Before the giant storm rolled in, I did get a little observing done with my Vixen ED 80. I am very happy with the little wide field scope.

Clear skies to us all;
Steve Coe

ED 80 refractor at Antennas site, 100 miles from Phoenix
Seeing and Transparency 6 out of 10 a few clouds

Perseus Double Cluster 22mm a Wow view of a unique field.
Both clusters are bright and large, the red giant star
between the two clusters is medium orange. The two clusters
take up about 60% of the field of view and there are
several dark lanes outside the clusters.
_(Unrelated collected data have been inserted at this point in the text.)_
Approximate values: calculated results with some random noise added.

Estimated highest transition state energy for dopant hopping for vacancy-mediated F diffusion on the O sublattice in corundum Al2O3 (R-3c, #167, 3+ charge state) (remark: The guest and the vacancy have formal charges of one sign, so they may repel, and be kept together only by the definition) (approximate r²SCAN): about 1.61 eV.
Next is vacancy-mediated Ni diffusion on the Ti sublattice in rocksalt TiC (Fm-3m, #225) (remark: The search reached its limit of time before it had tried every likely hop, so a lower path is likelier than usual; The C atoms round a vacancy of Ti can bond to each other in many ways, of which a search meets only some), where approximate r²SCAN puts the highest transition state energy for dopant hopping at about 5.64 eV.
For reference, the approximate HSE06 E_bind for W_Hf^{×} + H_i^{•} ⇌ (W_Hf–H_i)^{•} (> 0 is attractive) for the H_i–W_Hf complex in m-HfO2 is about -0.31 eV.
Q: What is the approximate r²SCAN diffusional activation energy for vacancy-mediated Au diffusion on the Ni sublattice in fcc Ni (Fm-3m, #225)? A: 2.93 eV.
The 3D migration barrier obtained with approximate r²SCAN for vacancy-mediated In diffusion on the Ge sublattice in diamond-cubic Ge (Fd-3m, #227, 1- charge state) (remark: At the lowest form or the saddle a carrier is only weakly bound, and spreads over much of the supercell) is 1.71 eV.
Approximate HSE06 predicts the change in band lineup (InAs minus GaSb) for InAs on (001) GaSb with B substitution for Ga at the interface (sheet concentration of 1.33×10¹⁴ atoms/cm²) to be 0.0 eV.
Machine-learning estimates, not calculations

formula & theory & remark & result \\
\hline
trigonal TiSe2(0001) deposited on cubic CdS(100) & surrogate r2SCAN+rVV10 & this method failed a lab check: work of separation & interface separation energy 0.3 J/m^2 \\
hexagonal Y5Ge3(0001) deposited on α-Co2Si(101) & surrogate r2SCAN+rVV10 & - & interface separation energy 3.3 J/m^2 \\
P6222 NbGe2(10-10) on Pm-3m ScPt(110) & surrogate r2SCAN+rVV10 & - & interface separation energy 2.5 J/m^2 \\
orthorhombic YAlO3(100) deposited on t-HfO2(100) & surrogate r2SCAN+rVV10 & - & interface separation energy 2.4 J/m^2 \\
cubic ZrN(100) deposited on tetragonal Zr3GeO8(001) & surrogate r2SCAN+rVV10 & this method failed a lab check: work of separation & interface separation energy 2.3 J/m^2 \\
hexagonal AuSn(10-11) deposited on tetragonal BaNb7O9(001) & surrogate r2SCAN+rVV10 & - & interface separation energy 1 J/m^2 \\
tetragonal Sr4As2O(001) deposited on rhombohedral RhF3(10-14) & surrogate r2SCAN+rVV10 & - & interface separation energy 3.1 J/m^2 \\
TaN(11-20) [P-62m] deposited on cubic GeTe(100) & surrogate r2SCAN+rVV10 & this method failed a lab check: work of separation & interface separation energy 0.8 J/m^2 \\
orthorhombic AuSn4(010) deposited on hexagonal MoC(10-10) & surrogate r2SCAN+rVV10 & - & interface separation energy 2 J/m^2 \\
I4/mmm TaNi2(001) on Pnma Sr3SiO(010) & surrogate r2SCAN+rVV10 & this method failed a lab check: work of separation & interface separation energy 1.7 J/m^2 \\
P63/m Nb3S4(10-10) on Pnma SrSnO3(001) & surrogate r2SCAN+rVV10 & this method failed a lab check: work of separation & interface separation energy 1.7 J/m^2 \\
hexagonal Sr(10-10) deposited on tetragonal ScVO4(101) & surrogate r2SCAN+rVV10 & this method failed a lab check: work of separation & interface separation energy 1.7 J/m^2 \\
P6/mmm ScB2(11-20) on P42/n Ag4SiO4(111) & surrogate r2SCAN+rVV10 & this method failed a lab check: work of separation & interface separation energy 3.1 J/m^2 \\
monoclinic SrGa4O7(100) deposited on orthorhombic LaGaO3(110) & surrogate r2SCAN+rVV10 & - & interface separation energy 2.2 J/m^2 \\
Sb(0001) on SrF2(110) & surrogate r2SCAN+rVV10 & this method failed a lab check: a work of adhesion's change between two substrates & work of interfacial separation per unit area 0.2 J/m^2 \\
Pm-3m YZn(100) on I4/m Nb4N5(001) & surrogate r2SCAN+rVV10 & - & interface separation energy 3.4 J/m^2 \\
Ba(110) on WO2(100) & surrogate r2SCAN+rVV10 & this method has passed no lab check, and failed one on pairs that react & work of interfacial separation per unit area 1.6 J/m^2 \\
tetragonal Co2B(101) deposited on anti-K2NiF4-type Ca4Bi2O(001) & surrogate r2SCAN+rVV10 & this method failed a lab check: work of separation & interface separation energy 1.6 J/m^2 \\
In(101) on Si2N2O(110) & surrogate r2SCAN+rVV10 & this method failed its lab check & work of interfacial separation per unit area 1.1 J/m^2 \\
R-3m CdCl2(0001) on Fm-3m RbBr(100) & surrogate r2SCAN+rVV10 & - & interface separation energy 0.2 J/m^2 \\
orthorhombic YSi(111) deposited on cubic CeO2(111) & surrogate r2SCAN+rVV10 & this method failed a lab check: work of separation & interface separation energy 2 J/m^2 \\
Fm-3m NdSe(100) on P-6m2 NbN(10-10) & surrogate r2SCAN+rVV10 & - & interface separation energy 2.1 J/m^2 \\
cubic ThN(100) deposited on antifluorite Rh2P(110) & surrogate r2SCAN+rVV10 & - & interface separation energy 2.8 J/m^2 \\
face-centered cubic Ag(111) deposited on cubic NbN(100) & surrogate r2SCAN+rVV10 & - & interface separation energy 1.5 J/m^2 \\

Averted vision
adds about 20 stars to the two clusters.

NGC 869 6.7mm UWA bright, large, somewhat compressed and
pretty rich. 24 stars resolved with the last 4 at the
limit of the ED 80. The little horseshoe of stars is
pretty obvious and there is a bright light yellow star
near the center of the cluster.

NGC 884 6.7mm UWA bright, large, compressed and pretty
rich. 31 stars resolved, including a triple star at the
edge of the cluster nearest to NGC 869.


Monoceros NGC 2244 and Rosette Nebula. 27mm Panoptic with
no filter. The cluster shows 14 stars resolved in two
parallel lines. The cluster is just seen naked eye as a
faint glow within the winter Milky Way. The nebulosity is
very faint and very large. It is a glow around 270 degrees
of the cluster. Averted vision makes it more prominent.
Raising the power with a 14mm UWA and a UHC filter shows
another 6 stars in the cluster. The stars that are the
center of each parallel chain are both double stars and
are easily split even at this lower power. With direct
vision the nebula is still 270 degrees around the cluster,
averted vision shows it completely surrounding the star
cluster and makes it thicker and more prominent.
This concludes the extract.